State Farm Insurance Cos. is suspending sales of any new commercial or homeowner policies in Mississippi starting Friday, citing in part a wave of litigation it has faced since Hurricane Katrina, a company official said Wednesday.
Mike Fernandez, vice president of public affairs for State Farm, said Mississippi's "current legal and political environment is simply untenable. We're just not in a position to accept any additional risk in this homeowners' market."
Fernandez said the decision does not affect existing policies but the company is still assessing how many of the current policies in Mississippi will be renewed this year.
Fernandez said the action was not a direct response to any specific development in the litigation. That litigation has included a recent federal jury's $2.5 million punitive damage award to a couple who sued State Farm for refusing to cover the 2005 hurricane's storm surge damage to their Biloxi home.

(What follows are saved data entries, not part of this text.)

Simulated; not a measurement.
{"formula": "RbNa2PuI6", "space_group": "R3", "property": "magnetic ordering temperature, exchange couplings and magnons", "method": {"name": "r²SCAN+U (U = 1 eV on Pu) fit to collinear orders' energies, with a classical Monte Carlo", "program": "The DFT code and UppASD 6.0.2", "known_error": "Our tests had too few crystals with such spins to give its error."}, "notes": ["These values belong to the calculated collinear order, which may well not be the real one, and another order would have others.", "The couplings are from the energies of collinear orders, with the relaxed crystal held. 10 runs were made, in cells of up to 40 atoms. The k-meshes have 8 to 18 points. The order's distortion, which is averaged out of the structure, is left out of these runs too. It lowers the calculated order, so the model can understate that order's stability and its ordering temperature.", "The remaining notes are on the crystal's structure and ground state.", "With spin–orbit coupling a gap in r²SCAN+U is usually too narrow, so it needn't be nearer the real one than the gap without.", "r²SCAN+U can choose the wrong magnetic order, or give one to a crystal that really has none."], "caution": "Some of these results are doubtful; see the notes after them.", "values": {"curie_temperature_K": null}, "structure": {"cell": {"a": 8.208, "c": 22.624}, "sites": [["Rb", "3a", 0, 0, 0], ["Na", "3a", 0, 0, 0.1924], ["Na", "3a", 0, 0, 0.707], ["Pu", "3a", 0, 0, 0.5189], ["I", "9b", 0.0101, 0.3397, 0.1126], ["I", "9b", 0.0746, 0.7275, 0.2733]], "relaxed_in": "r²SCAN+U (U = 1 eV on Pu)", "starting_structure": "a calculated one from the Alexandria database"}, "ground_state": {"method": "r²SCAN+U", "program": "dft", "energy_above_hull_meV_per_atom": 26, "magnetic_order": "ferromagnetic", "kind_of_order_is_decided_in_this_method": false}, "notes_on_the_results": {"notes": ["The fit is too poor for any of the figures below to be given as a value. Such a misfit comes from couplings of more than two spins, from orbitals that are filled differently in different orders, or from longer couplings than could be fitted.", "They are fitted to E = −Σ J e·e over pairs of unit vectors, so a positive J favours parallel spins. There are 2 couplings, out to 8.9 Å, which take in those of longer bonds. The fit misses the energies by 0.00 meV per spin, where those energies span 0.03 meV per spin. The spins are Pu 5.0 μB, by the orders' net moments. Spin–orbit coupling is left out, and the functional describes the f moments of Pu badly, so what follows may be far from the truth.", "No coupling reaches 0.01 meV, so its spins are as good as free, and there are no values.", "The remaining notes are on the crystal's structure and ground state.", "The ground state's moments on plutonium are the spins alone, without the orbital moments that spin–orbit coupling brings. The real moments on plutonium, and their order, may be quite different, or they may vanish.", "The magnetic order is undecided, since the lowest states are too close to rank with confidence. The spins lie 8.2 Å or more apart and hardly couple, so they would be paramagnetic at all but the lowest temperatures.", "The gap depends on the order: in r²SCAN+U and on the same k-points, another state, with opposed spins and no net moment, has a gap that is 0.08 eV wider.", "An order of the f orbitals shifts atoms by up to 0.03 Å, which is averaged out in the structure that is given."]}, "run_times": {"this_property": ["r²SCAN+U single point, 8 runs (spin-polarised): from 93 s (20 atoms, 12 k-points) to 10 min (40 atoms, 8 k-points) on 16 vCPUs (Intel Xeon), summing to 33 min.", "r²SCAN+U single point, 2 runs (20 atoms, 16 k-points, spin-polarised): 4.5 to 15 min each on 4 vCPUs (Intel Xeon).", "Together these used 10 vCPU-hours."]}}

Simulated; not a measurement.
{"material": "MoB on diamond(110)", "family": "contacts to diamond", "design": {"semiconductor": "diamond", "face": "(110)", "contact": "MoB", "termination": null}, "name": "MoB on diamond(110)", "semiconductor": "diamond", "semiconductor_face": "(110)", "contact": "MoB", "contact_structure": "relaxed from COD 9008953", "contact_space_group": "I4_1/amd", "spin": "none, so any magnetic order is left out", "terminating_element": null, "segregated_element": null, "method": "Periodic cells of alternating semiconductor and contact, each with two interfaces and its own orientation of the contact, which takes the strain. The learned potential PET-MAD chose each cell's endings and arrangement. Our DFT code then relaxed all but the semiconductor's middle in r²SCAN (PAW, 480 eV). A barrier joins r²SCAN's Fermi level to the bulk's HSE06 band edges through the electrostatic potential in that middle, with spin–orbit coupling in the valence edge. It and the interface energy are means of the cell's two interfaces. The interface energy is against the bulk semiconductor and the strained contact, whose strain energy is the learned potential's, at the chemical potentials given, which are in the middle of any range that is left free, and against the pure element for any added atoms. That with no reservoir has each cell at the potentials that favour it least, of those that the two crystals allow. A relaxation has settled once its forces are under 0.12 eV/Å and the next step promises under 0.03 eV, or once they are under 0.35 eV/Å and two steps have gained under 0.03 eV.", "check_against_measurements": {"summary": "This method failed its comparison with measurements on such contacts. Against published hole barriers of 38 contacts on bare or terminated diamond, it was 0.62 eV off (root mean square), and 0.31 eV too high on average. The difference between two contacts or terminations was 0.66 eV off, which ties with the 0.67 eV of predicting none. Compounds and interface energies are unchecked. That comparison came before terminated faces were made to keep their order, and a rerun of most of those cases was no better. The calculated gap is 5.30 eV, against a measured 5.47 (as quoted by Baumann and Nemanich, Journal of Applied Physics 83, 2072, 1998). So these values are this method's, and aren't known to be a real contact's.", "properties": {}}, "notes": ["every interface is clean and at 0 K; the search lets the outer 3 to 4 Å of each crystal mix, which for a reactive metal can take up most or all of the contact, as that may be only 11 Å thick", "the search is short and can miss the lowest arrangement, and the barriers have no image lowering or band bending", "the k-mesh is shifted to leave out the zone's centre, so states at a band's very edge aren't sampled; a negative barrier means that the Fermi level lies in the band, and its size is rough", "VASP supplied the band edges' small steps from the k-mesh to the true extrema, and the spin–orbit shift"], "electron_barrier_eV": 4.31, "hole_barrier_eV": 0.99, "hse06_band_gap_eV": 5.3, "interface_energy_J_per_m2": 4.04, "interface_energy_with_no_reservoir_J_per_m2": 4.04, "values_are": "means over the cells", "cells_without_a_result": 0, "barrier_standard_error_eV": 0.1, "barrier_standard_error_is": "from the 0.14 eV by which such a contact's cells usually scatter", "chemical_potentials_against_the_elements_eV": {"C": 0.0, "Mo": -0.53, "B": -0.53}, "cells": 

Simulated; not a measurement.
{"material": "ZrSi on Ga₂AsSb(001)", "family": "semiconductors under one contact", "design": {"semiconductor": "Ga2AsSb", "face": "(001)", "contact": "ZrSi"}, "name": "ZrSi on Ga₂AsSb(001)", "semiconductor": "Ga2AsSb", "semiconductor_face": "(001)", "contact": "ZrSi", "contact_structure": "FeB type", "contact_space_group": "Pnma", "spin": "none, so any magnetic order is left out", "terminating_element": null, "segregated_element": null, "method": "Periodic cells of alternating semiconductor and contact, each with two interfaces and its own orientation of the contact, which takes the strain. The learned potential PET-MAD chose each cell's endings and arrangement. Our DFT code then relaxed all but the semiconductor's middle in r²SCAN (PAW, 480 eV). A barrier joins r²SCAN's Fermi level to the bulk's HSE06 band edges through the electrostatic potential in that middle, with spin–orbit coupling in the valence edge. It and the interface energy are means of the cell's two interfaces. The interface energy is against the bulk semiconductor and the strained contact, whose strain energy is the learned potential's, at the chemical potentials given, which are in the middle of any range that is left free, and against the pure element for any added atoms. That with no reservoir has each cell at the potentials that favour it least, of those that the two crystals allow with the difference between the two mixed elements held as given. A relaxation has settled once its forces are under 0.12 eV/Å and the next step promises under 0.03 eV, or once they are under 0.35 eV/Å and two steps have gained under 0.03 eV.", "check_against_measurements": {"summary": "The calculated electron barriers were compared with 84 published values, for cleanly laid metals and a few silicides on 16 semiconductors, and their difference between two semiconductors under one contact was 0.42 eV off (root mean square), or 0.38 eV without two partly finished cases. Diamond, SiC, GaN and ZnO were then set aside, as their barriers had been 0.6 to 1.2 eV off in separate checks of changing the contact, and on the other eleven it was 0.30 eV off, against 0.58 eV for predicting none, with barriers that were 0.16 eV too low on average, and nearly 0.4 eV on ZnS, ZnTe and CdTe. The difference between two contacts on one III–V crystal was worse than predicting none, and so was that between two nitrides or other such compounds on Si or Ge. On Ge, counting a later comparison, six of the seven contacts that were calculated under 0.35 eV measure 0.49 to 0.60. The ordered alloys, InAs, GaSb, AlSb, AlP, BP, BAs, BeTe, CdSe, the polar faces of CdS, compound contacts on any of these but Si and Ge, hole barriers, interface energies and the effect of changing the face are unchecked.", "properties": {"electron barrier": {"bar": "missed, with an error in a change of 0.42 eV, against a bar of 0.40 and 1.50 for predicting no change, once two partly finished cases are counted", "least_change_taken_as_resolved": "0.45 eV"}}, "failed": {"a barrier's change between two contacts on one III–V crystal": "an error in a change of 0.22 eV, against a bar of 0.40 and 0.17 for predicting no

U.S. District Judge L.T. Senter Jr. later reduced the award to $1 million, even though Senter said State Farm acted in a "grossly negligent way" by denying the claim filed by policyholders Norman and Genevieve Broussard.
"I view this decision as the inevitable outcome of the increased uncertainty and cost associated with the litigation that has developed post-Katrina," said Robert Hartwig, vice president and chief economist for the Insurance Information Institute in New York, an industry-funded group.